Quote, with no changes, the lines that run from the top of the material to the line with "Crystal; Symmetry; Case;", both included.
-- DATA SHOWN follows --
Simulation summary

Crystal; Symmetry; Case; Functional; Remark; Result; experiment
L12 FeNi₃; -; -; WC; -; "D(E) averaged from about 0.2 eV below to about 0.2 eV above EF 0.704 states/eV per atom; average Fermi velocity 3.124 10⁵ m/s; spin polarisation near the Fermi level -56.76 %; largest local magnetic moment (spin contribution) 2.901 Bohr magnetons"; ordered moment = 2.97 μB (Cu3Au type (L1_2), for Fe, 298 K, neutron diffraction and magnetization)
AlWN₂; P3m1, trigonal; under biaxial strain of +1.2% in the (0001) plane; GGA-PBEsol; -; "D(E) averaged from about 0.2 eV below to about 0.2 eV above EF 0.680 states/eV per atom; average Fermi velocity 2.437 10⁵ m/s; elastic strain energy 3.976 meV atom⁻¹; direction-averaged in-plane stress σip (positive for tension) 5.185 GPa"; -
TiS; F4̄3m, cubic; -; PW91; -; "D(E) averaged from about 0.2 eV below to about 0.2 eV above EF 1.337 states/eV per atom; average Fermi velocity 2.543 10⁵ m/s; spin polarisation near the Fermi level 54.94 %; largest local magnetic moment (spin contribution) 0.639 Bohr magnetons"; -
VAlAs₂I₂; Cm, monoclinic; uniaxial strain ε = -4.5% along [010]; DFT-LDA; -; "D(E) averaged from about 0.2 eV below to about 0.2 eV above EF 0.512 states/eV per atom; largest local magnetic moment (spin contribution) 0.000 Bohr magnetons"; -
SnIn₅; R32, rhombohedral; under biaxial strain of -1% in the (0001) plane; DFT-LDA; doubtful: the k-mesh, or the interpolation on it, may be too coarse; D(E) averaged from about 0.2 eV below to about 0.2 eV above EF 0.502 states/eV per atom; -
IrNiCl₆; C2, monoclinic; -; r²SCAN; -; "D(E) averaged from about 0.2 eV below to about 0.2 eV above EF 0.585 states/eV per atom; spin polarisation near the Fermi level 91.47 %; largest local magnetic moment (spin contribution) 1.439 Bohr magnetons"; -
Co2Pd2SiGe; P3m1; on the lattice of Co2Ni2SiGe; LDA (VWN); -; D(E) averaged from about 0.2 eV below to about 0.2 eV above EF 0.591 states/eV per atom; -
ReMoS₄; P6̄m2, hexagonal; -; optB88-vdW; -; D(E) averaged from about 0.2 eV below to about 0.2 eV above EF 0.570 states/eV per atom; -
WMoC2; Pmm2; -1.6% uniaxial strain along [010]; r²SCAN; -; "D(E) averaged from about 0.2 eV below to about 0.2 eV above EF 0.165 states/eV per atom; average Fermi velocity 5.357 10⁵ m/s; elastic strain energy 5.041 meV atom⁻¹; axial stress under uniaxial loading (tensile positive) -9.775 GPa"; -
Ga₂AsSb; P3m1, trigonal; constrained to the In₂AsSb lattice; r²SCAN; -; D(E) averaged from about 0.2 eV below to about 0.2 eV above EF 0.051 states/eV per atom; -
SnSiTe; P4/nmm, tetragonal; under biaxial strain of +0.8% in the (001) plane; rVV10; -; "D(E) averaged from about 0.2 eV below to about 0.2 eV above EF 0.483 states/eV per atom; direction-averaged in-plane stress σip (positive for tension) 0.702 GPa"; -
Co2CuAl2; I4/mmm; -; GGA-PBE; -; "D(E) averaged from about 0.2 eV below to about 0.2 eV above EF 0.701 states/eV per atom; spin polarisation near the Fermi level -52.34 %; largest local magnetic moment (spin contribution) 1.312 Bohr magnetons"; -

| formula | method | remark | segregation energy from its most stable site in bulk Mo (negative if bound) [eV] |
|---|---|---|---|
| H diffusion along the Σ9 (114)[1-10] symmetric tilt grain boundary in bcc Mo | RPBE | the same calculation in r2SCAN missed its lab check | -0.84 |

HfZrTi$_2$O$_8$ in No. 21 was studied in r2SCAN+rVV10 (remark: doubtful: it includes the strain energy of another functional's geometry), where its formation energy referenced to the C222 phases of HfTi$_3$O$_8$ and HfZr$_3$O$_8$ equals 18.03 meV atom⁻¹.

Q: What does AM05 give for ZrTi3Si4 in Cc (remark: doubtful: it includes the strain energy of another functional's geometry)?
A: The ΔEf is -0.90 eV atom⁻¹.

Q: What does PET-MAD-S 1.6 (machine-learned potential) give for NaGaS2 in I-42d?
A: The ΔEf is -1.16 eV atom⁻¹.

Q: What does PW91 give for Ru2CoIrSi8 in R3m (remark: doubtful: it includes the strain energy of another functional's geometry)?
A: The ΔEf is -0.30 eV atom⁻¹.

Task: estimate the PBE+U result for Mn3CaBa2O6 in Fmmm.
Answer: ΔEf -2.35 eV atom⁻¹

Task: estimate the SevenNet-l3i5+D3(BJ) (machine-learned potential) result for Y2La2N3F3 in Pm.
Answer: ΔEf -2.62 eV atom⁻¹

Q: What does LDA give for NiHgO4 in Amm2?
A: The ΔEf is -0.47 eV atom⁻¹.

Task: estimate the PBEsol result for CrTiCN in Cm.
Answer: ΔEf -0.86 eV atom⁻¹

Q: What does r2SCAN+rVV10 give for Al2GaP3 in Imm2?
A: The ΔEf is -0.65 eV atom⁻¹.

Task: estimate the PBEsol result for Sn3ZrS6Se2 in Cm.
Answer: ΔEf -0.65 eV atom⁻¹

Q: What does PET-MAD-S 1.6 (machine-learned potential) give for Y2GaBP4 in Pm?
A: The ΔEf is -0.82 eV atom⁻¹.

Q: What does r2SCAN give for CuSbCl4 in P2/m (remark: doubtful: it includes the strain energy of another functional's geometry)?
A: The ΔEf is -0.76 eV atom⁻¹.

Q: What does LDA give for Pb2SnRuO6 in P4/mmm?
A: The ΔEf is -1.44 eV atom⁻¹.

Q: What does r2SCAN give for SnSi5C6 in P31m?
A: The ΔEf is -0.15 eV atom⁻¹.

Task: estimate the r2SCAN result for Mg3CdS2Te2 in Cmm2.
Answer: ΔEf -1.14 eV atom⁻¹

Task: estimate the r2SCAN result for NiCo5W2Ti2 in P4/mmm (remark: doubtful: it includes the strain energy of another functional's geometry).
Answer: ΔEf -0.08 eV atom⁻¹

Task: estimate the PET-OMat-S (machine-learned potential) result for GaCo2Nb in P4/mmm.
Answer: ΔEf -0.21 eV atom⁻¹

DFT results

Calculations on Ba₃CsGe₂₄ [Fm3̄m] with r²SCAN yield a mass density of 5.32 g/cm³, an atomization energy per atom of 3.66 eV per atom and a total density of states (TDOS) at E_F of 0.261 per eV per atom. Calculations on B₄Ir₃OsY₂ [C2] with r²SCAN yield a bulk modulus of 208 GPa. With r2SCAN+U+rVV10, we obtain for Br₈HMo₂Rb₃ [Cm] a net spin moment of 0.00 μ_B/atom. With r2SCAN+rVV10, we obtain for potassium hexachloroniobate(V) (KNbCl₆) [P4̄n2] an E_form of -1.78 eV per atom. With r2SCAN+rVV10, we obtain for KMnO4 [I41/a] a bulk modulus of 29 GPa. Calculations on Gd4N3H2F [R3m] with r²SCAN yield an E_form of -1.78 eV per atom. With r2SCAN+U, we obtain for Mo₂NiO₆ [C2/m] a maximum local moment m_max of 1.64 μ_B, a saturation magnetization of 0.00 T and a FM stabilisation energy against the most favourable competing order of -70 meV per magnetic atom. With r²SCAN, we obtain for Lu₂MoO₆ [C2/c] an E_form of -3.16 eV per atom. With r²SCAN, we obtain for double perovskite Ca₂MgO₆Os a mass density of 5.67 g/cm³, an energy relative to competing phases of -48 meV atom⁻¹, an atomization energy per atom of 5.57 eV per atom and a total density of states (TDOS) at E_F of 0.34 per eV per atom. Calculations on lawrencite (iron dichloride) with r²SCAN yield an atomic volume of 22.4 Å^3/atom. In the lab, it shows a volume of 21.91 Å³/atom (diffraction). Calculations on Ba3TiTc2O9 [P4/mmm] with r2SCAN linear response yield a spin-wave bandwidth (linear response) of 246 meV, a Curie-Weiss temperature from linear response of -999 K and a spin-wave velocity (linear response) of 93.6 km/s. With HSEsol, we obtain for CaCuS₃Sc [P2₁/m] a theoretical VBM–CBM gap of 2.28 eV. With r2SCAN+U, we obtain for Ni2FeO3(OH) [Pm] a net spin moment of 0.12 μ_B/atom. With r²SCAN, we obtain for Al₂PtY [Cmcm] an atomic volume of 19.0 Å^3/atom. With r²SCAN, we obtain for LaTa3 [Fm-3m] an atomic volume of 20.6 Å^3/atom. Calculations on HfFeRu4Ge2 [I41/amd] with r2SCAN+rVV10 yield a net spin moment of 0.51 μ_B/atom. Calculations on Al₂GaNi₄Si [P4/mmm] with r²SCAN yield an atomic volume of 11.5 Å^3/atom. Calculations on AsCo₂La₂ [R3̄m] with PBE yield an E_form of -0.58 eV per atom. Calculations on ZnO [Pm-3n] with r2SCANh yield a theoretical direct gap E_g^dir of 2.25 eV and a mass density of 4.69 g/cm³. Experiment gives ZnO (P63mc) a band gap of 3.2 eV (300 K). Experiment gives ZnO (hexagonal, P63mc) a density of 5.66 g/cm³. With r2SCAN+rVV10, we obtain for AsLi₇Te₂ [Cmcm] an atomic volume of 19.1 Å^3/atom. With HSE06+D3, we obtain for Br₄ClCsLa₂ [C2/m] an atomic volume of 31.0 Å^3/atom. With r²SCAN, we obtain for AsCu₂Eu₂Si [Pc] a mass density of 7.10 g/cm³, an energy relative to competing phases of 90 meV atom⁻¹, an atomization energy per atom of 3.99 eV per atom and a total density of states (TDOS) at E_F of 0.82 per eV per atom. Calculations on CrPSe₃ [P2₁/m] with r2SCAN+rVV10 yield an atomic volume of 22.4 Å^3/atom. With r²SCAN, we obtain for KAgBi2Se4 [Imma] a mass density of 6.64 g/cm³, an energy relative to competing phases of 45 meV atom⁻¹ and an atomization energy per atom of 2.88 eV per atom.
-- DATA SHOWN concluded --
### RESULT
Simulation summary

Crystal; Symmetry; Case; Functional; Remark; Result; experiment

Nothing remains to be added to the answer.